(SELECTED TEXT begins)

The first dsync run of this latest transfer died due to an OOM event on the machine I was running on. I think it was dsync itself that caused the OOM, since this was a pretty isolated machine and nothing else was running there. But I'm not 100% on that. I didn't mention it before, but this is also a single node run.

The sync is restarted and, unfortunately, I'm having similar issues. dsync decided to delete a lot of what it already transferred.

[2023-10-16T11:22:01] Comparing file sizes and modification times of 17155249 items
[2023-10-16T11:22:19] Started   : Oct-16-2023, 11:21:26
[2023-10-16T11:22:19] Completed : Oct-16-2023, 11:22:19
[2023-10-16T11:22:19] Seconds   : 53.312
[2023-10-16T11:22:19] Items     : 17155249
[2023-10-16T11:22:19] Item Rate : 17155249 items in 53.312461 seconds (321786.852653 items/sec)

(SELECTED TEXT ends)

**WORK ITEM A**: According to the dsync text, what kind of event ended the first run of the latest transfer?
**WORK ITEM B**: List the five labels, from "Started" to "Item Rate", that have a value after a colon in the log lines of the dsync text.

(DATA begins)

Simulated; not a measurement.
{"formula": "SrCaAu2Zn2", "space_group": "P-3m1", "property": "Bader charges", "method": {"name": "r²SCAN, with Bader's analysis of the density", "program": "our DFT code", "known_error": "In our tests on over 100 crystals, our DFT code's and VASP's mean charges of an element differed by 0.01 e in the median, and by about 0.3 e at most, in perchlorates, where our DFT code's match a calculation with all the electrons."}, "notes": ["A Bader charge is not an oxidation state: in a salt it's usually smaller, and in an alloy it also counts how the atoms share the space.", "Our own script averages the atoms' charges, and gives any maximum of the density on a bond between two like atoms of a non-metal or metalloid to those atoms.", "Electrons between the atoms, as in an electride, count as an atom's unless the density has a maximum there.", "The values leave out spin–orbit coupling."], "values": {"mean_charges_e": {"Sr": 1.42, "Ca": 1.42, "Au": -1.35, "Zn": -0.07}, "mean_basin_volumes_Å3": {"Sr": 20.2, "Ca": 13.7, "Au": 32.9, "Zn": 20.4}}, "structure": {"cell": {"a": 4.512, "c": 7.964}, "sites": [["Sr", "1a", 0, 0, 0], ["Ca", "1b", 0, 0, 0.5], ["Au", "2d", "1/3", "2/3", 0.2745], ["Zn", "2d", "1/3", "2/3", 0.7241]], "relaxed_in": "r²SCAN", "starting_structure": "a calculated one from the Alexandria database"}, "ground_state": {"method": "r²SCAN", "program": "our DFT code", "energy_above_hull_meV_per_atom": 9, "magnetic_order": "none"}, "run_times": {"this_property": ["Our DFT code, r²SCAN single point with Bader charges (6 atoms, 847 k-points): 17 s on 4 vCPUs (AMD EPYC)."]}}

(DATA ends)
(DATA begins)

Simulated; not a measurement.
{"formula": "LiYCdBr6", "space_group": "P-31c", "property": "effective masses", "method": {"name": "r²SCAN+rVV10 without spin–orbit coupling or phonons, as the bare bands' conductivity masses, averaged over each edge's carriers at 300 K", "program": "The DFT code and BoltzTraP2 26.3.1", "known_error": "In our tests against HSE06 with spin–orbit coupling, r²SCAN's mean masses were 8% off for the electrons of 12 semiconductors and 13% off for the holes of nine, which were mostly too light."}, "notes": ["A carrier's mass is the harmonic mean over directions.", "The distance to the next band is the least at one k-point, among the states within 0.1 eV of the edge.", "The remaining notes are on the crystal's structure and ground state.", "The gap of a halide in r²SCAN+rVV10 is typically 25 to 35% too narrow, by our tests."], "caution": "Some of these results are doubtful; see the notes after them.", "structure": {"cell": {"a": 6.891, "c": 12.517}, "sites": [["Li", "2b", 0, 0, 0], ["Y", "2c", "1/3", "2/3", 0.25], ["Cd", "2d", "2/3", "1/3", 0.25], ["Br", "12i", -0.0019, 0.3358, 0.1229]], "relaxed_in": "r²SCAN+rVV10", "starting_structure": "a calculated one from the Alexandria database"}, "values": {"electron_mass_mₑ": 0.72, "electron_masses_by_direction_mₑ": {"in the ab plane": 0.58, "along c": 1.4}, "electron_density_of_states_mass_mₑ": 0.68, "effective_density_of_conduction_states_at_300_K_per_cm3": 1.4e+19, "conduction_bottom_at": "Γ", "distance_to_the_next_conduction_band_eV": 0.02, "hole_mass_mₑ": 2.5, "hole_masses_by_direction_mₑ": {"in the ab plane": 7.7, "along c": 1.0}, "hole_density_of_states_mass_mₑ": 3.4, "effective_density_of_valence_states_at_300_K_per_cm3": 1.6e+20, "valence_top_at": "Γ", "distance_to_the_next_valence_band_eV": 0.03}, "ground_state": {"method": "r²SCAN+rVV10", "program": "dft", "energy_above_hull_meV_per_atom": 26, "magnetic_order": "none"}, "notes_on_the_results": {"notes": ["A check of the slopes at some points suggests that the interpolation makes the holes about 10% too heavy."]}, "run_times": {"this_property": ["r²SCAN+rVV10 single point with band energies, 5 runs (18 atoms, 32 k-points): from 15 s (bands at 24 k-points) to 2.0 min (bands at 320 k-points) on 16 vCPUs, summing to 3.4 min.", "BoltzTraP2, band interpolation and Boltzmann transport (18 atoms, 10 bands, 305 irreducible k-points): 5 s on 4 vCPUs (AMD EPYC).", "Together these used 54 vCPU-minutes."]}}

(DATA ends)
(DATA begins)

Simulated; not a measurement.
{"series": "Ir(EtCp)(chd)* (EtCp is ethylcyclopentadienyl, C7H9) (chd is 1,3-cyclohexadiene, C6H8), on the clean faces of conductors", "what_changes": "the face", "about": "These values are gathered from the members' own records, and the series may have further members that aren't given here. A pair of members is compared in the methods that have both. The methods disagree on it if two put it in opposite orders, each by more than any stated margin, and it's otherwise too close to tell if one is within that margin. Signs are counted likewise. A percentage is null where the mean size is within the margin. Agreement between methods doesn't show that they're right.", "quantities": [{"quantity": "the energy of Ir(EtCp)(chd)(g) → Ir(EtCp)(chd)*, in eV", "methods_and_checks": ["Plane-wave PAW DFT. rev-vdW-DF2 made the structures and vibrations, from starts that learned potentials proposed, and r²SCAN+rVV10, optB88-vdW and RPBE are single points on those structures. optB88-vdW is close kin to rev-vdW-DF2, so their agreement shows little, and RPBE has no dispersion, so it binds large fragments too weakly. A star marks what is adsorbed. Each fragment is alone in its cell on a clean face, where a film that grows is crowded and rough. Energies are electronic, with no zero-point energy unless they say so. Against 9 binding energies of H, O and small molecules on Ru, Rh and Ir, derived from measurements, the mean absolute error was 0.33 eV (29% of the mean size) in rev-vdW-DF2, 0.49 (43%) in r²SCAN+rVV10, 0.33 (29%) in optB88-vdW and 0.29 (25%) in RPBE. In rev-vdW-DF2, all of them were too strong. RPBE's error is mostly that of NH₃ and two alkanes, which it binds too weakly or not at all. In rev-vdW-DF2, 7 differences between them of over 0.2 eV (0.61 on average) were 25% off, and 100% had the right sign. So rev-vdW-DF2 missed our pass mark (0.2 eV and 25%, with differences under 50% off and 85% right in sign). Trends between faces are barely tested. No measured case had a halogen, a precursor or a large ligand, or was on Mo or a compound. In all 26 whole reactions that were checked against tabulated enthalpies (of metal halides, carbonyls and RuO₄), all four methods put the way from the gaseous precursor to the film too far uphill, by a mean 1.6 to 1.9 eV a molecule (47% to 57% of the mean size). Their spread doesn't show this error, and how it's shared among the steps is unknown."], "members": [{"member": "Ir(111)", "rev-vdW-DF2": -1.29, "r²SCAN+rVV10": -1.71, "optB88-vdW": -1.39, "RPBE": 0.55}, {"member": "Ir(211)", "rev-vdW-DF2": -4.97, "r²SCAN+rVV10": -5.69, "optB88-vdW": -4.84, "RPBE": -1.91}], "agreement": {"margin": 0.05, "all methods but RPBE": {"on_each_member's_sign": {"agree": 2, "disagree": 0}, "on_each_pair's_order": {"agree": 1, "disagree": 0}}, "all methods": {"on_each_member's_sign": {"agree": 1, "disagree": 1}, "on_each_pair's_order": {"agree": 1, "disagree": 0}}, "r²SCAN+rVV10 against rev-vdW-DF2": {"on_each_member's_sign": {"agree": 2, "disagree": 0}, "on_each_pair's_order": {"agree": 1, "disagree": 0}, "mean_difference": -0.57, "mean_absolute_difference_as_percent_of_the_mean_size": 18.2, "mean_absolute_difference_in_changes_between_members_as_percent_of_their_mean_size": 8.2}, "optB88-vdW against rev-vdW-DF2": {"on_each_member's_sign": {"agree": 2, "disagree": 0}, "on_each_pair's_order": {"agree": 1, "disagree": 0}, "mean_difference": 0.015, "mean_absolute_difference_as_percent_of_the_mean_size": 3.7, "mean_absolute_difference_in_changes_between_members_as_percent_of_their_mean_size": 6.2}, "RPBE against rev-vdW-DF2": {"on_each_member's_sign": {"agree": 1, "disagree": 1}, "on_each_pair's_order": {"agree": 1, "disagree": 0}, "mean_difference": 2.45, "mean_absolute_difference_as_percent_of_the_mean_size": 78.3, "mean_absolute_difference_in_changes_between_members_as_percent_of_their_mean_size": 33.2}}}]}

(DATA ends)

**EXERCISE RESULT A**: An OOM event on the machine it was running on.

**EXERCISE RESULT B**:
Started
Completed
Seconds
Items
Item Rate